EXERCISE BRIEF ▸
According to the Skyrim rant, which edition of Morrowind for the original XBox is a classic example of face-palm when it comes to how extensive the bugs are?

[TEXT PASSAGE]

Tuesday, November 29, 2011

A Skyrimmish Rant

Ah, Skyrim. How many hours have I burned away on you already? And how many more await me? Only time will tell. While I could expound on the virtues of this game, that I've played it as much as I have since it arrived says enough. What I'm blathering about today is: for as pretty and in-depth, all-over questy sandboxy amazing Skyrim is, why is it yet again another buggy Bethesda game?

I tend to forget, somehow, just how many bugs Bethesda games ship with... until I'm playing the next one. Morrowind Game Of The Year Edition for the original XBox is a classic example of face-palm when it comes to just how extensive the bugs are. There are even quests that just stop because you'll never get the journal entry required either due to a total bug or one in which you literally had to kill creatures in a certain order and this was never, ever made clear nor did it make sense via gameplay (Spriggans in the Raven Rock quest chain, look it up, it's not an eyes-off spoiler if it'll break the dern game for not knowing). In the case of that quest specifically, if you saved over your other saved games (and you always should use multiple saves for the same character in a game like this in part because of the bugs) while wandering around trying to figure out what to do next, you were permanently screwed for the entire main plot of the expansion. Oblivion and Fallout 3 had their own problems, especially with crashing.

[/TEXT PASSAGE]
[DATA RECORDS]

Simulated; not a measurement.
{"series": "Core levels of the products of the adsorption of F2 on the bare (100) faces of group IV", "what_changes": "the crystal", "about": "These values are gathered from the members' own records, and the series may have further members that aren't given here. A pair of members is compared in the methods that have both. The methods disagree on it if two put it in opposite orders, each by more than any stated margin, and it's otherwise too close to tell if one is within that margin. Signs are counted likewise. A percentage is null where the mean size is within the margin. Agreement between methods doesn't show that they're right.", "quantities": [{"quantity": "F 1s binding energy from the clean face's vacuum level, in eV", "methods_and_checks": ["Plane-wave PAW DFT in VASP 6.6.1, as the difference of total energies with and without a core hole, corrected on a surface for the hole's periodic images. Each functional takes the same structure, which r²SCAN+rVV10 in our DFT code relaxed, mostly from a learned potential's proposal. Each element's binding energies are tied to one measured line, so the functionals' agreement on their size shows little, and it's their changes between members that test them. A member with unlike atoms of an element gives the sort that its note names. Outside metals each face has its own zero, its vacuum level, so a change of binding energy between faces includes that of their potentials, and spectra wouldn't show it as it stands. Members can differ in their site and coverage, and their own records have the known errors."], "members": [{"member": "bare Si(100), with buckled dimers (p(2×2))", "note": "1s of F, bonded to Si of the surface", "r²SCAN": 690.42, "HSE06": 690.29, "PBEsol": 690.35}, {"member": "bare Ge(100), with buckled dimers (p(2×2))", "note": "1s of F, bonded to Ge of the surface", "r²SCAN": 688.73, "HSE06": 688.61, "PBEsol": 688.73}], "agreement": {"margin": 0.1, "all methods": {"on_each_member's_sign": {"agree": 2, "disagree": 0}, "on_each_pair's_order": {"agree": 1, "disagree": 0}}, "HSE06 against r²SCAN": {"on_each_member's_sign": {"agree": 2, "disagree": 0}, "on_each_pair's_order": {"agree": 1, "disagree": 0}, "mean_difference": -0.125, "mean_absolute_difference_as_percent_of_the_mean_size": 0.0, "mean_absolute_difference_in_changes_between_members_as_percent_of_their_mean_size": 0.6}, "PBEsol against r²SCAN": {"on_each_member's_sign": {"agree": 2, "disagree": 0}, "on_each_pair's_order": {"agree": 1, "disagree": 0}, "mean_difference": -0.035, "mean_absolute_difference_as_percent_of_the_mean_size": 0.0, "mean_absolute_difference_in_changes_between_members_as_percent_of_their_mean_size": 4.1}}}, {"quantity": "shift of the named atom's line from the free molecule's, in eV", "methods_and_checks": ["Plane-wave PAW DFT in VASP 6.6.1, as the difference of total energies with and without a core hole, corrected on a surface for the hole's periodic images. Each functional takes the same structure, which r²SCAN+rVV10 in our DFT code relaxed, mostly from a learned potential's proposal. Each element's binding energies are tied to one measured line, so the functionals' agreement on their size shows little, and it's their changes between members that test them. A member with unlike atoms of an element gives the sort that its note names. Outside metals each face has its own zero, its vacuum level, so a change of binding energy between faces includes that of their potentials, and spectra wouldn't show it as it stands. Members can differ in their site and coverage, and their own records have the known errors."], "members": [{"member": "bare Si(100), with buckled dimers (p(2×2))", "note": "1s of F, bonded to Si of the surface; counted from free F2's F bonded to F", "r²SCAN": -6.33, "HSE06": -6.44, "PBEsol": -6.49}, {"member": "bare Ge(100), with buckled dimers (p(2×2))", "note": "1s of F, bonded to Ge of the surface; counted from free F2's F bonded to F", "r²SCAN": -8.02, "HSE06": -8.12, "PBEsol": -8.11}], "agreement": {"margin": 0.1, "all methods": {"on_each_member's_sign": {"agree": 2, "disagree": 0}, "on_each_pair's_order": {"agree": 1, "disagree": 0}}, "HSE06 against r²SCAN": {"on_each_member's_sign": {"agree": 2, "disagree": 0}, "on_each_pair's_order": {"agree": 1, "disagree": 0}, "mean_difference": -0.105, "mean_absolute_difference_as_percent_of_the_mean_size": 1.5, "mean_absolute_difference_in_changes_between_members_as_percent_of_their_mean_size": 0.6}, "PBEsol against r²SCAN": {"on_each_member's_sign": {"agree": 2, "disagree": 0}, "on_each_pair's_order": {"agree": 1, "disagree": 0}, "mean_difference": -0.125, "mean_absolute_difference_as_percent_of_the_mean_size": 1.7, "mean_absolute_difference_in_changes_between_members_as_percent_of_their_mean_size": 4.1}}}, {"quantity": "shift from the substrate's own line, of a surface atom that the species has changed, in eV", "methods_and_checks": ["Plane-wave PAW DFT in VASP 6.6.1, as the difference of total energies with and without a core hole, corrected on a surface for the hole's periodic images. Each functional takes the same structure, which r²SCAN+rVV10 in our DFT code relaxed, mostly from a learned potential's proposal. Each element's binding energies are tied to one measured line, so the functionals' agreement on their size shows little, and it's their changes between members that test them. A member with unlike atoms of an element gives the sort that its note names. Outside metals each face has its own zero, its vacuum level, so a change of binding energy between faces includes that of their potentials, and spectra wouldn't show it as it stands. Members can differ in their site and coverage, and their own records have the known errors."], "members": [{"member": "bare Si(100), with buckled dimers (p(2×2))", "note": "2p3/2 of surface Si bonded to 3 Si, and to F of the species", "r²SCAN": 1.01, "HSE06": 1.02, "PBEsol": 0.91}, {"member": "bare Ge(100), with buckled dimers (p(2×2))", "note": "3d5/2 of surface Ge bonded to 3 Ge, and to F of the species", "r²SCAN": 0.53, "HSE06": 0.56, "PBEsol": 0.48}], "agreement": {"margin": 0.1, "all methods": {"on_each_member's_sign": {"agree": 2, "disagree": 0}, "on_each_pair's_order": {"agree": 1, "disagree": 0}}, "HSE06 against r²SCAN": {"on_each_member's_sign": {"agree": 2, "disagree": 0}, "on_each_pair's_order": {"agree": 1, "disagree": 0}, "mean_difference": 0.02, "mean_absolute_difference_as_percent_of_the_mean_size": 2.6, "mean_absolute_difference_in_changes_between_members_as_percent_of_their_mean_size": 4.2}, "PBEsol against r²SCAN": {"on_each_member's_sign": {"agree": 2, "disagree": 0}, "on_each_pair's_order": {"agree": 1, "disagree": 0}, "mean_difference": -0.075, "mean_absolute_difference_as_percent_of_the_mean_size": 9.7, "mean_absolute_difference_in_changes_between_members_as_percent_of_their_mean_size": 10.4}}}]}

[/DATA RECORDS]
[DATA RECORDS]

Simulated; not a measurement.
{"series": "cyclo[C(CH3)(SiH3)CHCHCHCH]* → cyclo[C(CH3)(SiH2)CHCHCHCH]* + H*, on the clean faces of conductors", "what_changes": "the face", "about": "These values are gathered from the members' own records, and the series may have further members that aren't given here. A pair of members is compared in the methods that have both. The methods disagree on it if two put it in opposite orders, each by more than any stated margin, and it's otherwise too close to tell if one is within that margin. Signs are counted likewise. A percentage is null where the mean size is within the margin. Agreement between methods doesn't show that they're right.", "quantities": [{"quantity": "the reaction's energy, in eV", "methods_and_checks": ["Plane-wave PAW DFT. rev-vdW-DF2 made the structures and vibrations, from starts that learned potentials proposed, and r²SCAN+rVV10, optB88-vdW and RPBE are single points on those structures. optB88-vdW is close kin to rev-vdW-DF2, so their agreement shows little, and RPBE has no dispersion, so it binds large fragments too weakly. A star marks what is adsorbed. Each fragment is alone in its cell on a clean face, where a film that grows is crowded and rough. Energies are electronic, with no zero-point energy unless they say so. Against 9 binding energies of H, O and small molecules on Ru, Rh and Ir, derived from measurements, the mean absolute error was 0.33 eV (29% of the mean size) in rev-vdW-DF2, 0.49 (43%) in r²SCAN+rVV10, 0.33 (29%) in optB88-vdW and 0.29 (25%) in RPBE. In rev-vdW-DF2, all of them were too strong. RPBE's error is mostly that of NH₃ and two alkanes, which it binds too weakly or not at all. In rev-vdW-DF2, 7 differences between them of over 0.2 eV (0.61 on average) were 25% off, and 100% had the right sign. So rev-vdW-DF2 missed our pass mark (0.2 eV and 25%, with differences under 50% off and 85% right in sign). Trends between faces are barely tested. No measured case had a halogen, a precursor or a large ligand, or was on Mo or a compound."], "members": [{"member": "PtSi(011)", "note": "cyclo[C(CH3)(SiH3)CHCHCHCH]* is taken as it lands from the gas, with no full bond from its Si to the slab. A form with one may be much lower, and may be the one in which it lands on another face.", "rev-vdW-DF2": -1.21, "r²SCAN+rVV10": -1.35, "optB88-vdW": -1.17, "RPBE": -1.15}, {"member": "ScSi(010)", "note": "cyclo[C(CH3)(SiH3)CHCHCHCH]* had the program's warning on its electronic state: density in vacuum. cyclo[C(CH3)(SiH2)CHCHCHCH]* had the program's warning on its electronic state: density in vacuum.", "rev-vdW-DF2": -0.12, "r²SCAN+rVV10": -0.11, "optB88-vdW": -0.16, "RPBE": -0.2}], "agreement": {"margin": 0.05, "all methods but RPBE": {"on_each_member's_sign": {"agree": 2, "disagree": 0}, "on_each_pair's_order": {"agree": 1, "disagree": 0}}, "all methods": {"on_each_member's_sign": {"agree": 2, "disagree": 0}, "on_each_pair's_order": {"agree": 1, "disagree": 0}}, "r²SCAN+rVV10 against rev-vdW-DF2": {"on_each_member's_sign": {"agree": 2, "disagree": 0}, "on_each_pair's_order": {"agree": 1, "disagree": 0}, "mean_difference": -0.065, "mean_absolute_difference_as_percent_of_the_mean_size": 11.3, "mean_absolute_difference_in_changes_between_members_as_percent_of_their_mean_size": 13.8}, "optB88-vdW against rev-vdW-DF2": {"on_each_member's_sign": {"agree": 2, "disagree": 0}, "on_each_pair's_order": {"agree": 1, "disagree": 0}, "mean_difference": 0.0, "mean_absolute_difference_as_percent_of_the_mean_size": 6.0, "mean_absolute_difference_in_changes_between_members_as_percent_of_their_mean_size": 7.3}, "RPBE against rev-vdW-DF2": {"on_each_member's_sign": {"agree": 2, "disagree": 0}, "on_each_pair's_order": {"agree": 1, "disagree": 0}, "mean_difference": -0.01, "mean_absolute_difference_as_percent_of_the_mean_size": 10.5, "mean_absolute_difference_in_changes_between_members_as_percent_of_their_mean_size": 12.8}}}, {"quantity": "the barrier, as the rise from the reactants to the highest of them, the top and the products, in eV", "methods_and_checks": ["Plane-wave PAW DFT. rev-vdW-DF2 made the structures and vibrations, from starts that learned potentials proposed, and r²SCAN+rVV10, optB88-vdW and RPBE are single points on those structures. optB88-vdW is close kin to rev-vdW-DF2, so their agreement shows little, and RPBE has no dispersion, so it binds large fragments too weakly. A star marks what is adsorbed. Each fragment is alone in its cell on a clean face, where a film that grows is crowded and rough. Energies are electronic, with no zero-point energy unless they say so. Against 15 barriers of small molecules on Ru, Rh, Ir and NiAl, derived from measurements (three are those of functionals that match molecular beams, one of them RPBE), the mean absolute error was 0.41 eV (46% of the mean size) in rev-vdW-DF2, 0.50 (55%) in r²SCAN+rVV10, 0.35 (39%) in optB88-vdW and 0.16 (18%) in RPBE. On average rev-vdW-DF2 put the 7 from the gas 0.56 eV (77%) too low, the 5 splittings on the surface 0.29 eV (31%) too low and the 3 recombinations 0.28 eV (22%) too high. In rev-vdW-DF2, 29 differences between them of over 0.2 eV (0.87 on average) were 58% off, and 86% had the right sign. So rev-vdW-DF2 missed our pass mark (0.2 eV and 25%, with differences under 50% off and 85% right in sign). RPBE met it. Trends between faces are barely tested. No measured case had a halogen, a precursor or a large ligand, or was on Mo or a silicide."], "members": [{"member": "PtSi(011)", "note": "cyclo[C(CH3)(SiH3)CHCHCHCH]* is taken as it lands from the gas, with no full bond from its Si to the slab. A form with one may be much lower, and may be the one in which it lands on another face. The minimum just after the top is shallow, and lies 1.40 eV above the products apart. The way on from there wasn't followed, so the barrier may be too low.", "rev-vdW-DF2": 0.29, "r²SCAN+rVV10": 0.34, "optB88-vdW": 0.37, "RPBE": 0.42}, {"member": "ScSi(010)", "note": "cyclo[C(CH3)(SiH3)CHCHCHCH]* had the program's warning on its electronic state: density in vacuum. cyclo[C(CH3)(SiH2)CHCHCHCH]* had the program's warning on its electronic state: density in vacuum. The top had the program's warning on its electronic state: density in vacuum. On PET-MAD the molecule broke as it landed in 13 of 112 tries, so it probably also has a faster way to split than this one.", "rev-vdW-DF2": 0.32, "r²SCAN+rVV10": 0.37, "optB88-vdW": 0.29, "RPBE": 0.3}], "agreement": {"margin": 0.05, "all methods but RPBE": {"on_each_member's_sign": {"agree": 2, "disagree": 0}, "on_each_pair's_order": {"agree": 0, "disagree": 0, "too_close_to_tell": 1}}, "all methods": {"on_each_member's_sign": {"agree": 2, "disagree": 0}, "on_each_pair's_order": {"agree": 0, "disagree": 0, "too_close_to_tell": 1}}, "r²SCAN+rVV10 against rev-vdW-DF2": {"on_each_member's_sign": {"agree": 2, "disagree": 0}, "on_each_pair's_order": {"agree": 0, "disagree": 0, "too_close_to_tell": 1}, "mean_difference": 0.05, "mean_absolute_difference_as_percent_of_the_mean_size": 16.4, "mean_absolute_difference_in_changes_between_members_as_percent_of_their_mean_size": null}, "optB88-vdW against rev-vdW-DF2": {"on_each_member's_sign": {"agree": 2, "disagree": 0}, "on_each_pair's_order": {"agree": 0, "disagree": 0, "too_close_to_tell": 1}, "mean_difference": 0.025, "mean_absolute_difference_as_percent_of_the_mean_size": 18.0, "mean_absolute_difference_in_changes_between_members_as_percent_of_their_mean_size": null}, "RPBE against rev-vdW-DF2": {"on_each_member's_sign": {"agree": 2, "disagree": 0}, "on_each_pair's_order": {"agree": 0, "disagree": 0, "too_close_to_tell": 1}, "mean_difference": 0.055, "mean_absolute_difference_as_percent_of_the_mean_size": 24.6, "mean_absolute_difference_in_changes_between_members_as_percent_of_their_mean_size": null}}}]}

[/DATA RECORDS]

SOLUTION TO THIS EXERCISE ▸
The Game Of The Year Edition.